I am currently playing around with persistent B+ trees. This is done using memory-mapped files and pointer arithmetic in C#. I consider this a non-trivial exercise, and certainly quite outside of my usual haunts. Obviously, as you can imagine, there are bugs. Those can be pretty hard to figure out because they can arise from any number of issues (usually it is me, but still …).
After fighting for a few hours with a set of bugs that just wouldn’t let me be, I decided that I had enough of that and set out to design the debug hooks I need to actually figure it out. Because I am dealing with pointers, I couldn’t just use the normal methods that I would use when debugging C# code. To top that, I think that most of you would agree that explaining a data structure (any data structure) without a whiteboard is nigh impossible.
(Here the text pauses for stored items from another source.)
crystal	case	theory	remark	lower limit of log10 of the uptake-rate ratio W(110)/Si3N4 at 250 °C	lower limit of log10 of the uptake-rate ratio W(110)/Si3N4 at 350 °C	upper bound on log10 of the uptake-rate ratio, W(110) to Si3N4, at 250 °C	upper bound on log10 of the uptake-rate ratio, W(110) to Si3N4, at 350 °C
W(110) (bare) against a-Si3N4 terminated by NH2 at 4.3 per nm² and NH at 4.3 per nm²	initial uptake of Mo(CO)6 after the inhibitor hexafluoroacetylacetone (enol) (100 Pa; a full layer wherever it stays), under 10 Pa of precursor	transition-state theory on rev-vdW-DF2//r²SCAN+rVV10 (no better than guessing on published processes)	this method missed its lab check on sticking probabilities; first steps on ideal surfaces, not a film's selectivity; one patch of a glass that a learned potential made; the limits are for a further step that takes 1 s or no time; the slab has a lower form; this approach missed its lab check on selectivity; uptake on W(110) is rough	6.5	5.1	8.1	6.6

DFT results

tetragonal K₄InPu₃O₁₂ in I4/mmm, #139 by r²SCAN -> net magnetic moment μ 0.00 μB/atom
HfMoSb4 in Cm by r²SCAN -> Sb 5p electron count per atom (filled states) 3.3, DOS-weighted average of E − EF over occupied Sb 5p states -3.36 eV
ThSbSe in P4/nmm by r²SCAN+rVV10 -> B0 87 GPa
monoclinic Mg₂AgAl₂ in C2/m, #12 by r²SCAN -> real part of the dielectric constant at a wavelength of 633 nm -26, optical dielectric constant (imaginary part, 633 nm) 36
orthorhombic Zr₂Pd₃Si₄ in Cmce, #64 by r²SCAN -> average Bader charge of Zr 1.50 e, average Bader charge of Pd -1.02 e, average Bader charge of Si 0.01 e
trigonal Pt₂RhTe₆ in P3̄1m, #162 by r²SCAN+rVV10 -> E_form -0.46 eV atom⁻¹
K3PaSe4 in Cmmm by r²SCAN+rVV10 shifted to the HSE06 gap -> calculated absorption onset energy minus bandgap 0.37 eV, absorption threshold for vertical transitions at α = 10 μm⁻¹ 2.93 eV, optical absorption coefficient for vertical transitions at a wavelength of 589 nm 0.00 per μm, ideal solar cell efficiency η (thickness L = 0.5 μm, direct absorption) 8.7 %
hexagonal Ra₃MnN₃ in P6₃/m, #176 by r²SCAN+rVV10 -> magnitude of the Mn spin magnetic moment with spin-orbit coupling 0.97 Bohr magnetons
Tl3Sc2UTe6 in C2/m by r²SCAN+rVV10 -> hole eff. mass (a direction) 4.2 m₀, hole effective mass along b 6.1 m₀, mh* (⊥ ab plane) 33 m₀
monoclinic Mg₅ZnCl₁₂ in C2/m, #12 by r²SCAN+rVV10 -> electric field gradient (EFG) Vzz at zinc nuclei 0.58 ×10²¹ V/m², asymmetry parameter of the electric field gradient at Zn 0.01, magnitude of the Zn quadrupole coupling constant 1.71 MHz, position of the highest-frequency peak in the zinc NQR spectrum 0.513 MHz
monoclinic CaAu₂Sn₃ in C2/m, #12 by r²SCAN -> worst-axis resistivity scaling figure of merit ρ0 × λ 27.0 ×10⁻¹⁶ Ω m²
monoclinic AgIn₅Ga in C2/c, #15 by r²SCAN -> Ga 4s electron count per atom (filled states) 1.3, DOS-weighted average of E − EF over occupied Ga 4s states -5.66 eV, Ga 4p electron count per atom (filled states) 2.0, DOS-weighted average of E − EF over occupied Ga 4p states -3.42 eV
monoclinic LiCuGeS₃ in P2₁/m, #11 by r²SCAN+SOC -> VB spin splitting 0.00 meV, coefficient α of the SOC-induced valence-band spin splitting 0.00 eV Å, spin splitting ΔCB 0.00 meV, conduction-band spin-splitting coefficient α 0.00 eV Å
tetragonal ScHf₂AlC in P4/mmm, #123 by r²SCAN -> imaginary part of the interband dielectric function at 3 eV 27, imaginary part of the interband dielectric function at 5 eV 6.9
Ta4Nb7 in P-1 by r²SCAN -> worst-axis resistivity scaling figure of merit ρ0 × λ 6.24 ×10⁻¹⁶ Ω m²
rhombohedral KCeBe₂H₈ in R3̄m, #166 by r²SCAN -> DOS effective mass md* of the conduction band 38 m₀, effective density of states in the conduction band at 300 K 5.8e+21 cm⁻³, spacing of the two lowest conduction bands in the spin channel of the CBM 0.00 eV, hole effective mass mh* 11 m₀, hole DOS mass mdh 9.0 m₀, effective density of states at the valence band edge at 300 K 6.7e+20 cm⁻³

In the same manner, trying to figure out a bug in a B+ tree by following the member references was too hard. I wanted to actually visualize it.
I could throw it into a TreeView in a few minutes, but I wanted to take the time to do it right. I have a feeling that this is going to be useful for the future as well, so I learned how to use Graphviz’s dot language and wrote the code to dump the structure of the B+Tree into a properly formatted dot file, after which I could ask dot.exe to turn that into an image. The piece of code that I was having trouble with was the page split function.
Here is the before snapshot. Note that we have nearly run out of room in this page.
And here is the output of the after snapshot. As you can see, this really makes no sense at all. We have a page split, but it all went into the same page?
What actually happened is that I had a bug where I wired both the left and right pages in the split to the original page. Once that was fixed (and once I actually saw the data), it was very easy to see what was wrong. It was a matter of changing a single parameter. After the fix, I could visually see that everything was fine.
Leaving aside the details about the actual bug and fix, the lesson that I wish to impart today is that building those sort of capabilities into your systems is important. Now that I have this ability, I fully expect to be start using it when I need to debug the next issue.
In fact, I ran into the next issue quite quickly. After inserting quite a lot of data, I messed up the pointers and returned what looked very much like corrupted data. It was pretty hard to isolate (as usual with pointer issues) and, since the actual error occurred at some point during the process, I wasn’t really clear on where and how to figure it out. I ended up just dumping the tree content into a file after every operation, and then checking the operations until I found the one where we started to have corruption.
That allowed me to figure out that the corruption began at step 98 and iteration four.
As it turned out, that was pretty hard to figure out because I didn’t realize that when I was splitting the page I needed to compact the data on the original page. Too much thinking in List<T> and not enough thinking about the layout of the problem in memory.